The Rhode Island Supreme Court held that Padilla v. Kentucky, 130 S. Ct. 1473 (2010), only requires advice that a plea would make a defendant eligible for deportation and no prejudice is shown if the defendant could have received a longer sentence at trial than was actually received by pleading. Neufville v. State, 13 A.3d 607 (RI 2011) (Suttell, Goldberg, Flaherty, Robinson, and Indeglia, JJ.). Justice Goldberg wrote the court’s opinion.
This case involved an individual who pleaded nolo contendere to multiple offenses in May 2004. Neufville, 13 A.3d at 609. Neufville, who was born in Liberia but lived in the United States since being two-and-a-half years old, at one time had TPS but “at the time of the pleas, his visa for temporary-protection status had expired, rendering his immigration status questionable.” Neufville, 13 A.3d at 609-610. This is the only decision I’ve seen to date where the court applies Padilla to someone with expired TPS status—effectively making Neufville out of status unless he had a way of late renewing.
Though the court applied Padilla to Neufville’s claim of ineffective assistance of counsel, it had little difficulty concluding that Padilla does not help Neufville. Importantly, the court adopted this reading of Padilla’s advice requirement: “Counsel is not required to inform their clients that they will be deported, but rather that a defendant’s ‘plea would make [the defendant] eligible for deportation.’” Neufville, 13 A.3d at 614 (quoting Padilla, 130 S. Ct. at 1483).
All that defense counsel is required to do, the Rhode Island court seems to suggest, is explain that a conviction will make deportation available to the federal government; defense counsel is not required to predict whether the federal government will actually initiate removal proceedings and, if they do, whether removal will actually result.

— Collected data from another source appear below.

Calculated properties

* spinel CdAl2O4 (space group Fd-3m), Ga substituting for Cd, 1 in 8: DFT (PBE) lattice parameter a 8.457 Å, average bond length at the dopant site (4 nearest neighbors) 1.919 Å, ΔV/V (per-atom volumes) -0.618 %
{"formula": "NbMo₃Se₈", "sg": "P-6m2, #187", "xc": "LDA", "density of states within about 0.4 eV of the Fermi level [states/eV per atom]": 0.220}
{"formula": "ZrCl4", "sg": "P2/c", "xc": "PBE", "remark": "doubtful", "mean electron mass [electron masses]": 3.17}
{"formula": "ordered Sn₀.₁₂₅Si₀.₈₇₅C", "sg": "R3m, #160", "case": "(0001) in-plane biaxial strain of +1%", "xc": "PBE", "volume [Å³ per atom]": 11.4}
{"formula": "hcp Ir", "sg": "P63/mmc", "xc": "optB88-vdW", "density of states within about 0.2 eV of the Fermi level [states/eV per atom]": 1.252, "energy relative to the fcc structure [meV/atom]": 71.69}
{"formula": "HfFeCo₃Ni₃", "sg": "P4mm, #99", "xc": "PBE", "density [g/cm³]": 10.04, "mean distance to the nearest neighbour [Å]": 2.509, "lattice constant a [Å]": 3.664, "lattice constant c [Å]": 7.239, "mean distance from the Hf site to its 12 nearest neighbours [Å]": 2.638}
{"formula": "CoPtNi₂", "sg": "P2/m, #10", "xc": "SevenNet-0 (machine-learned potential)", "remark": "without LO-TO splitting", "top optical phonon [cm⁻¹]": 262}
{"formula": "BaPbH₆", "sg": "R-3m, #166", "xc": "PBEsol", "elastic constant C44 [GPa]": 1.48, "Poisson's ratio (Hill average)": 0.343}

It is unclear to me whether this dictate falls into either of the two levels of advice Padilla identifies: “When the law is not succinct and straightforward…, a criminal defense attorney need do no more than advise a noncitizen client that pending criminal charges may carry a risk of adverse immigration consequences. But when the deportation consequence is truly clear…the duty to give correct advice is equally clear.” Padilla, 130 S. Ct. at 1483.

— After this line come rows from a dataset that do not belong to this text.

DFT results

At the LDA level, a (100) film of MnCr5 (about 13 Å thick ({100} on the underlying cubic axes), with Mo for the outermost Cr) shows a calculated VBM–CBM gap of 0.00 eV.
At the PBEsol level, a (100)-oriented surface of AlCu2TeSe2 (space group Cmc21) (11.8 Å film) shows a calculated VBM–CBM gap of 0.00 eV.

First-principles data

With r²SCAN, we obtain for monoclinic Ca4AuIn (P2_1/m, no. 11) a width of the photon-energy range with hyperbolic dispersion of 0.00 eV and an average interband contribution to Im(ε) in the 800–2500 nm range of 35.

Computed values

Compound	Space group	System	Functional	Calculated energy gap [eV]
CdAl4As2P2S	Pm	-0.75% biaxial strain in the (001) plane	HSEsol	1.99
I2 K1 Tl1	R-3m	at 4 GPa	N12	2.82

The court does not explain whether the charges facing Neufville clearly led to deportation or not, the preliminary inquiry that is necessary to determine which level of advice is required. As such, figuring out whether the court’s explanation refers to the general advice requirement (“pending criminal charges may carry a risk of adverse immigration consequences”) or the specific advice requirement (“when the deportation consequence is truly clear…the duty to give correct advice is equally clear”) is nothing more than a guess.
The court placed a great deal of weight on the plea attorney’s testimony that Neufville “was well aware of the potential for deportation” as a result of conversations that the attorney had with Neufville. Neufville, 13 A.3d at 613. In addition, the court relied on the trial judge’s admonishment, in accordance with R.I. Gen. L. § 12-12-22, that a plea “may have immigration consequences…” and Neufville’s admission that he knew “that he probably would be deported upon conviction.” Neufville, 13 A.3d at 613. Accordingly, the court concluded that Neufville’s “trial attorney provided him adequate counsel about the possibility of immigration consequences.” Neufville, 13 A.3d at 614.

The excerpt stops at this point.